Extract provided:

Unending search for elusive dark matter sets a new record

In our quest to understand the universe, one mysterious substance has consistently evaded direct detectors — dark matter.

Despite being practically invisible, it carries the weight of 85% of the universe’s mass, influencing the formation of galaxies and the universe’s overall structure.

But the veil of this elusive entity may be lifting, thanks to the relentless efforts of dedicated scientists and the world’s most sensitive dark matter detector.

Dark matter detector at LUX-ZEPLIN (LZ)

This mission is led by stellar personnel from the LUX-ZEPLIN (LZ) collaboration. Spearheading the project from a cavern deep beneath the earth’s surface at the Sanford Underground Research Facility in South Dakota is Professor Chamkaur Ghag from University College London (UCL).

He, along with over 250 scientists from around the globe, is on the hunt for weakly interacting massive particles, or WIMPs, a prime candidate for dark matter.

“These are new world-leading constraints by a sizable margin on dark matter and WIMPs,” explained Ghag.

He noted that the detector and analysis techniques are performing even better than the collaboration expected.

“If WIMPs had been within the region we searched, we’d have been able to robustly say something about them. We know we have the sensitivity and tools to see whether they’re there as we search lower energies and accrue the bulk of this experiment’s lifetime,” Ghag continued.

Digging deep for invisible treasure

The latest results from the LZ experiment are a watershed moment in our search for WIMPs. Using data collected over 280 days, the team scoured the darkest recesses of the universe, only to come back empty-handed.

There was no evidence of WIMPs above a mass of 9 gigaelectronvolts per square centimeter (GeV/c²). But don’t be mistaken, this isn’t bad news. The findings help researchers rule out a swath of potential WIMP models.

As Scott Kravitz, LZ’s deputy physics coordinator from the University of Texas at Austin, compares, the pursuit for dark matter is reminiscent of a treasure hunt, with LZ digging almost five times deeper than previous efforts.

Required tasks:
1. Decide whether each statement agrees with the dark matter article, answering yes or no and quoting the deciding words: (a) Dark matter accounts for less than half of the universe's mass. (b) The latest LZ results draw on data gathered over 280 days. (c) The detector and analysis techniques are falling short of the collaboration's expectations.
2. According to the dark matter article, what position does Scott Kravitz hold at LZ?

Exercise data:
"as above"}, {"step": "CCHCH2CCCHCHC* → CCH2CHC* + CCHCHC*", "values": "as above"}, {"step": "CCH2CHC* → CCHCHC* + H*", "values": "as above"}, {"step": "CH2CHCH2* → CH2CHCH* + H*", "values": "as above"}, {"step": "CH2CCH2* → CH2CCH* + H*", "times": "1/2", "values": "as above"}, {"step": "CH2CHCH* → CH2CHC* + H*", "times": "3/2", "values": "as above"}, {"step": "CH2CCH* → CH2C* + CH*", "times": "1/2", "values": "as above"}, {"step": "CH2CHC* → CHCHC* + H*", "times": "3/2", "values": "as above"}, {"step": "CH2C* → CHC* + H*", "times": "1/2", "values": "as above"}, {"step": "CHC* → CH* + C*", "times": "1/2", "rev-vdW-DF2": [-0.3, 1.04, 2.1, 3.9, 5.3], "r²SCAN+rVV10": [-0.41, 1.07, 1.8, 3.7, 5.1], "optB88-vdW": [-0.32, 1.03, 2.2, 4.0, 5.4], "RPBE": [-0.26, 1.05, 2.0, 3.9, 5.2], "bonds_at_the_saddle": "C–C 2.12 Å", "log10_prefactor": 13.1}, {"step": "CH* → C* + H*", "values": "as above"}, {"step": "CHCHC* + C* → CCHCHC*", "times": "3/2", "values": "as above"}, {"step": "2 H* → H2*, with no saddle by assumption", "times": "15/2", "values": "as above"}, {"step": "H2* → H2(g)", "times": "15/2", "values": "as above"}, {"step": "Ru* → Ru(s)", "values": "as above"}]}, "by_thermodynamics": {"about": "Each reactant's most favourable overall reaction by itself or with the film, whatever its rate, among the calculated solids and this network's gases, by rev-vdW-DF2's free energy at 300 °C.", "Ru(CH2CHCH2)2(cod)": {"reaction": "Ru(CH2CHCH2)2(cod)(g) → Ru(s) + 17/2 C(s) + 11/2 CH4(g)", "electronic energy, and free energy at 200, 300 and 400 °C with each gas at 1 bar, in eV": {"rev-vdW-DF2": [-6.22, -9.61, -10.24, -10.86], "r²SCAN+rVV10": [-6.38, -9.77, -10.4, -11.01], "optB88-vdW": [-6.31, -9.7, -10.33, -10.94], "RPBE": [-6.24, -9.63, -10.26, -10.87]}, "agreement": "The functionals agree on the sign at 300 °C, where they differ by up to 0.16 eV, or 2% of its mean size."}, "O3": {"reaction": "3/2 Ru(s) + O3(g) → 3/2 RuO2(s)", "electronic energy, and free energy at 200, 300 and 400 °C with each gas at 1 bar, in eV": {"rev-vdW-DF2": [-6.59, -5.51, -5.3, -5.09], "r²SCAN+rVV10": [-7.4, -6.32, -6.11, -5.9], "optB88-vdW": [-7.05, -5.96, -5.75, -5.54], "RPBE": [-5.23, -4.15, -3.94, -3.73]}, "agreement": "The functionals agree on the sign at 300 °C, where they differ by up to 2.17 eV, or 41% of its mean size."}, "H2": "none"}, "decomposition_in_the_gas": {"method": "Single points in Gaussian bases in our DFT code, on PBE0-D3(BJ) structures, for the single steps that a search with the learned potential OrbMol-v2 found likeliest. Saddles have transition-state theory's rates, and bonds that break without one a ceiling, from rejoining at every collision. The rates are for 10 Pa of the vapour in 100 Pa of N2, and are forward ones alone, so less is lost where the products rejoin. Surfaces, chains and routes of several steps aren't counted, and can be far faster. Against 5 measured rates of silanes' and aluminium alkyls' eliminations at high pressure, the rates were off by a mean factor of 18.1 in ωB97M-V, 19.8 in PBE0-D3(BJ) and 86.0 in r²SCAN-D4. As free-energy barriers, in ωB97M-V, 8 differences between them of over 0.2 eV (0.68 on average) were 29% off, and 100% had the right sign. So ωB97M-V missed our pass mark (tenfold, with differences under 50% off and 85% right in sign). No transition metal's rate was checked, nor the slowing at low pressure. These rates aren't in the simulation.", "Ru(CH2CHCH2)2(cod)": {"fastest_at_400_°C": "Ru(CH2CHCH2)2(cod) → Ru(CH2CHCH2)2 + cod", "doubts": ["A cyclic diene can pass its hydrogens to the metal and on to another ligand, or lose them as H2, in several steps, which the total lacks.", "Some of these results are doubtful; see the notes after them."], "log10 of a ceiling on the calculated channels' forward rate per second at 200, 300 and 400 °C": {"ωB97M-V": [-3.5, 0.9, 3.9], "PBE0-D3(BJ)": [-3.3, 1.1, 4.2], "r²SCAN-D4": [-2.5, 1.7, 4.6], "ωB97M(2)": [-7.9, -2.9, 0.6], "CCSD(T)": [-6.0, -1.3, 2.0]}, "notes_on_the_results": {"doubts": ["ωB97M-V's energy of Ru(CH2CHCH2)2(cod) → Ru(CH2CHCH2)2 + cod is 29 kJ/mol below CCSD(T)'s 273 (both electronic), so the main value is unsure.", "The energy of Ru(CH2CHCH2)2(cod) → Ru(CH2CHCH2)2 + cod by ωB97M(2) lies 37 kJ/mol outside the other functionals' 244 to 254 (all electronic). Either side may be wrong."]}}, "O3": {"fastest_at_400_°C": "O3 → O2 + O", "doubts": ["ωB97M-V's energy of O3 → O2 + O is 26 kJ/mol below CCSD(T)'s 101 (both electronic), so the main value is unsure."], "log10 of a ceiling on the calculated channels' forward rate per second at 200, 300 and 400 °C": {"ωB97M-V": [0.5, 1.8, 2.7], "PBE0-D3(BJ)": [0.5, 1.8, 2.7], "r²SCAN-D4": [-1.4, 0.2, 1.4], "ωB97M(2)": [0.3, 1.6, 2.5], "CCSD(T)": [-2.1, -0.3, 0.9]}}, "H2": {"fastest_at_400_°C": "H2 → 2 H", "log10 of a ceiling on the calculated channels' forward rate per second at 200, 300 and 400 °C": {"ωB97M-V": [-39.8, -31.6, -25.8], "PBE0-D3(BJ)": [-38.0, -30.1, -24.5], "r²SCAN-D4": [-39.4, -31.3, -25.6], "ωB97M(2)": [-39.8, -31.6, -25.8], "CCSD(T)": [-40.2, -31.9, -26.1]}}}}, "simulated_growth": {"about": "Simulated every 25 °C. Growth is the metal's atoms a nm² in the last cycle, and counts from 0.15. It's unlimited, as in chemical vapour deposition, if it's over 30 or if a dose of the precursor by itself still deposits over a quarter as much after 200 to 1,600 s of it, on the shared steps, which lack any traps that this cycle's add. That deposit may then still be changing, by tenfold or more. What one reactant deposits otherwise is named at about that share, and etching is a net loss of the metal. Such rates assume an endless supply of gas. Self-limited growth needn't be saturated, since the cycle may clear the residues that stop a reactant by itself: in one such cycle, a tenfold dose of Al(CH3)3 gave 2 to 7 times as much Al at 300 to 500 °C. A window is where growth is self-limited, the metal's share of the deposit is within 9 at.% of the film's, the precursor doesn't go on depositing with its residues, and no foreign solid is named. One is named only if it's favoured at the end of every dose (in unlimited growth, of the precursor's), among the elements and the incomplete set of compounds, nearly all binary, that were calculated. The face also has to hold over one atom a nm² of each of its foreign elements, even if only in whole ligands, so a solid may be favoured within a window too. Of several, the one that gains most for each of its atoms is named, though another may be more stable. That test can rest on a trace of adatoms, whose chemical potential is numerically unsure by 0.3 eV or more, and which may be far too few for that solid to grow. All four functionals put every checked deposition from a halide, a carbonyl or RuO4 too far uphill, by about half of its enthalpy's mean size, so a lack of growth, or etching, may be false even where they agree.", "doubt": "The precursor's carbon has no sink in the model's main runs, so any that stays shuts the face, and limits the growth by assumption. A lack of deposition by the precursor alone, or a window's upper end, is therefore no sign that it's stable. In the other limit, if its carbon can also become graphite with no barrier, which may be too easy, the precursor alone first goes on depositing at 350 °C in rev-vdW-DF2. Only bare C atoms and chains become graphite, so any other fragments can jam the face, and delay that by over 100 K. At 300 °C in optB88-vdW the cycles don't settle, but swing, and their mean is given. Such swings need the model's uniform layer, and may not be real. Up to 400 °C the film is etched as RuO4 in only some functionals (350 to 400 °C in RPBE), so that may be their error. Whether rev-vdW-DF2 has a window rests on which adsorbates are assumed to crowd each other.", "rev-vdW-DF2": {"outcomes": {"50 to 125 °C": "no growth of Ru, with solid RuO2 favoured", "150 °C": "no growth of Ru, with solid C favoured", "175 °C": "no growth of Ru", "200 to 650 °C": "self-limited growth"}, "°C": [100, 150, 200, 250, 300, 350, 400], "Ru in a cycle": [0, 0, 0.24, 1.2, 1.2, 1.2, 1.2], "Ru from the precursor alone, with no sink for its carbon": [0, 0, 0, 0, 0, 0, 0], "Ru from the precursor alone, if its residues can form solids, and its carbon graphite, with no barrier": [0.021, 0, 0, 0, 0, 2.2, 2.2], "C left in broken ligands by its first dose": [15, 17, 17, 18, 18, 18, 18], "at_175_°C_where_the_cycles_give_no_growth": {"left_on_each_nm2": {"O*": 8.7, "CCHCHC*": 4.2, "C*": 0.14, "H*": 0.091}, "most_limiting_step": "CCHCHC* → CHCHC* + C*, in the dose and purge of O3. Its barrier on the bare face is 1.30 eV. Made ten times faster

Replies:
1.
(a) No: "it carries the weight of 85% of the universe’s mass".
(b) Yes: "Using data collected over 280 days".
(c) No: "performing even better than the collaboration expected".

2. Deputy physics coordinator.